WO1 Mark Anderson RM

Commando units, such as 40 Commando currently deployed in Helmand, typically use the weapon for close-quarters fighting, room entry, and when reconnaissance teams are on missions.

All Royal Marines and Royal Navy personnel deployed to Afghanistan are pistol-qualified and those working in forward headquarters carry a pistol.

Away from the sands of Helmand, pistols are used heavily by Royal Marines boarding teams from 43 Commando Fleet Protection Group, by Viking vehicle commanders – they can be exposed in their turrets and have limited ability to bring longer-barrelled weapons to bear.

As for the dark blue world of the Senior Service, pistols are carried in Royal Navy armouries for use by aircrew, divers and officers involved in boarding operations.

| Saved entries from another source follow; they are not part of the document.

Formula; Space group; System; Functional; Remark; Result; measured
tetragonal CsCuO; I4/mmm; -; r²SCAN; -; "elastic constant C33 51.59 GPa; elastic constant C44 5.04 GPa; Poisson's ratio (Hill average) 0.344; longitudinal speed of sound in a polycrystal 2.895 km/s; transverse speed of sound in a polycrystal 1.413 km/s; elastic Debye temperature 162.8 K"; -
trigonal B4P3As; P3m1; [11-20]–[1-100] shear strain: +3.6%; PET-OMat-S (machine-learned potential); -; "energy relative to the unstrained cell 7.259 meV/atom; shear stress 5.255 GPa"; -
PtNiAl2; Pm-3m; -; HSE; -; density of states within about 0.4 eV of the Fermi level 0.281 states/eV per atom; -
hexagonal neptunium nitride; P63mc; -; DFT-LDA; -; volume 17.2 Å³/atom; -
trigonal Sn3Ge12Pb; P3m1; -; BLYP; -; formation energy 0.08 eV/atom; -
monoclinic Ba2YZrO6; C2/m; -; OFR2; doubtful: it includes the strain energy of another functional's geometry; formation energy -3.15 eV/atom; -
HgTi2C; R-3m; -; MS0; -; "density of states within about 0.2 eV of the Fermi level 0.459 states/eV per atom; mean Fermi velocity 3.909 10⁵ m/s"; -
triclinic CdPb5S2Se4; P1; fixed CdHg5S2Se4 cell; r²SCAN; -; "mean distance to the nearest neighbour 2.730 Å; mean distance from the Pb site to its 4 nearest neighbours 2.911 Å"; -
tetragonal Ti2MnFePd2Al2; P-4m2; -; DFT-LDA; -; magnetic moment 0.03 μB/atom; -
tetragonal TiRu2Ni3Al4; P4mm; -; r²SCAN; -; density of states within about 0.2 eV of the Fermi level 0.441 states/eV per atom; -
PbCr2O5; P21/m; -; HSE; not the ground state; "computed smallest direct gap 2.464 eV; largest spin moment on one atom 1.662 μB"; -
C6Al2Cl10N2S4; P-1; at 1.5 GPa; DFT-LDA; -; computed band gap 0.83 eV; -
monoclinic gallium antimonate; C2/m; [010]–[001] shear strain: +2.25%; HSE12; -; computed band gap 3.73 eV; -
monoclinic ordered HfZr0.25Ti0.75O; Cm; (010) plane strained biaxially by -0.8%; TM; -; density of states within about 0.4 eV of the Fermi level 0.336 states/eV per atom; -
tetragonal Pt4AgZn3; I4/mmm; -; SevenNet-l3i5 (machine-learned potential); -; formation energy -0.44 eV/atom; -
hexagonal Sc6RuSe2; P-62m; P = 12 GPa; DFT-LDA; -; density of states within about 0.2 eV of the Fermi level 0.899 states/eV per atom; -
trigonal SnCd3STe3; P3m1; -; HSE; -; "density 5.309 g/cm³; mean distance to the nearest neighbour 2.770 Å; lattice constant a 4.721 Å; lattice constant c 14.11 Å; mean distance from the Sn site to its 4 nearest neighbours 2.799 Å"; -
M'-yttrium tantalate; P2/c; -; r²SCAN; -; computed band gap 4.53 eV; optical gap = 5.1 eV (at an unstated temperature, from absorption and luminescence, on a powder)
orthorhombic Nb2PtLi3; Pmm2; fixed Nb2PtPd3 cell; OFR2; -; density of states within about 0.2 eV of the Fermi level 0.655 states/eV per atom; -
rhombohedral BAl6As6Sb; R3m; fixed BAl6P6Sb cell; r²SCAN; -; "mean distance to the nearest neighbour 2.325 Å; mean distance from the As site to its first shell of neighbours 2.343 Å"; -
tetragonal BaMo2O4; I41/amd; -; r²SCAN; -; volume 14.4 Å³/atom; -
monoclinic CuZnAlSe3; Cm; -; r²SCAN; doubtful; hole mass (harmonic mean over directions) 0.887 m_e; -
tetragonal TiAg; P4/mmm; -; rev-vdW-DF2; -; volume 16.6 Å³/atom; volume = 17.17 Å³/atom (diffraction)
trigonal Co3Pd2Ni3; P3m1; -; AM05; doubtful: it includes the strain energy of another functional's geometry; formation energy 0.08 eV/atom; -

WO1 Mark Anderson RM, who tested the new Glock before the contract was awarded, said:

“Pistols are vital in close combat and are a key part of a soldier’s armoury. Reliable, light and easy to carry, the Glock inspires confidence and performs exceptionally well.”

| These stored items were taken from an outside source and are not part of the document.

a-InGaZnO₄, In atom (bonded to 6 O; 3.62 Å from the defect) at an O vacancy (charge +2; the missing O was bonded to 2 Ga and 1 Zn; nearest metals Ga at 2.3 Å, Zn at 2.4 Å, Ga at 2.4 Å, Ga at 3.1 Å and In at 3.5 Å); HSE06 on r²SCAN geometries (remark: such values missed their lab check, which had only other elements; a learned potential made the glass); quadrupole coupling C_Q of ¹¹⁵In 191 MHz
a-In₂O₃, In atom (bonded to 6 O; 2.66 Å from the defect) (the lower in coupling of 2 such) at an O vacancy holding two H (charge +2; as one H on metal and a hydroxyl; the missing O was bonded to 4 In; nearest metals In at 2.0 Å, In at 2.3 Å, In at 2.4 Å, In at 3.0 Å and In at 3.7 Å); DFT (r2SCAN) (remark: such values missed their lab check, which had only other elements; a learned potential made the glass); quadrupole coupling C_Q of ¹¹⁵In -166 MHz; field-gradient asymmetry η 0.38
amorphous InGaO_x (In/Ga = 3/1), In atom (bonded to 6 O at 2.08 to 2.34 Å) (the higher in coupling of 2 such), defect-free, melt-quenched sample 4; DFT (r2SCAN) (remark: such values missed their lab check, which had only other elements; a learned potential made the glass); quadrupole coupling C_Q of ¹¹⁵In 157 MHz; field-gradient asymmetry η 0.72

Computed values

formula; symmetry; case; theory; remark; result; experiment
NaBiTi2O6 (BNT); P4mm; neutral Ti-site vacancy, supercell size: 40 atoms; DD-RSH-CAM; -; "theoretical max. energy gap near EF 4.911 eV; theoretical HOMO-LUMO gap 4.911 eV"; undoped Bi0.5Na0.5TiO3 (rhombohedral perovskite, R3c): band gap 3.3 eV
Li2O (dilithium oxide); P42/mnm; (001) surface plane, t_film = 10.7 Å; sX-LDA; -; E_vac − E_VBM 5.97 eV; -
Fe2Co2Ge; R-3m; -; r2SCAN; -; magnetic moment per atom 1.73 Bohr magnetons per atom; -
Hf2TaC2N (11-20); P3m1; t_film = 4.8 Å; HSE06; -; theoretical bandgap energy 0.00 eV; -
Cd3Zn2S5; -; (100) slab, approximately 8 Å thick, {110} in cubic notation; PBEsol; -; "a-axis lattice constant 5.675 angstrom; lattice parameter b 19.88 angstrom; mean nearest-neighbour distance 2.340 angstrom; distance between the outermost atomic planes 6.339 angstrom"; -
trigonal bismuth(III) fluoride (0001); -; t_film = 10.7 Å; r2SCAN; -; conduction band minimum below the vacuum level 3.25 eV; -
BaCa3Mg4P4H4; I4mm; -; PET-OMat-S (machine-learned potential); -; atomic volume 18.8 Å3/atom; -
NiIn5; I4/mcm; neutral In vacancy (10-fold site), 24-atom cell; r2SCAN; doubtful; DOS near EF (about ±0.4 eV) 0.435 states/eV per atom; -
MgRuCoGe; F-43m; neutral Ge-on-Mg antisite, supercell size: 32 atoms; HSE06; -; DOS near EF (about ±0.4 eV) 0.207 states/eV per atom; -
K2AuCoO4; Amm2; -; PBEsol; -; formation energy -1.05 eV atom⁻¹; -
HfNb2VC4; I4/mmm; neutral Nb-on-Hf antisite, supercell size: 32 atoms; PBEsol; -; DOS near EF (about ±0.4 eV) 0.426 states/eV per atom; -
LaAgMo2O8; I-4; -; PET-OMat-S (machine-learned potential); -; "elastic modulus C44 18.06 GPa; ν_VRH 0.356"; -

Minister for Defence Equipment, Support and Technology, Philip Dunne said:

“We are determined to provide our troops with the best possible personal kit available and these new Glock 17s will give them greater firepower and accuracy on operations.

“Now that we have balanced the budget we can invest with confidence in the equipment our Armed Forces need for the future.

"I have seen this pistol demonstrated in target ranges and am impressed that this new lighter, safer generation of pistol provides both better value for money for the MoD and will complement the wide range of weapons already available to front line troops."

The new Glocks, manufactured in Austria, will complement the wide range of weapons already available to the forces, including:

  • SA80A2 assault rifles, which fire 5.56mm rounds;
  • Light Machine Guns, which fire 5.56mm rounds;
  • Sharpshooter rifles, which fire 7.62mm rounds;
  • General Purpose Machine Guns, which fire 7.62mm rounds;
  • Combat Shotguns, which fire 12-gauge cartridges; and
  • Sniper Systems, which fire 8.59mm rounds.

After four decades of trusty service the long-standing Brownings were proving increasingly difficult to maintain so a contract for a replacement was put out by Whitehall two years ago.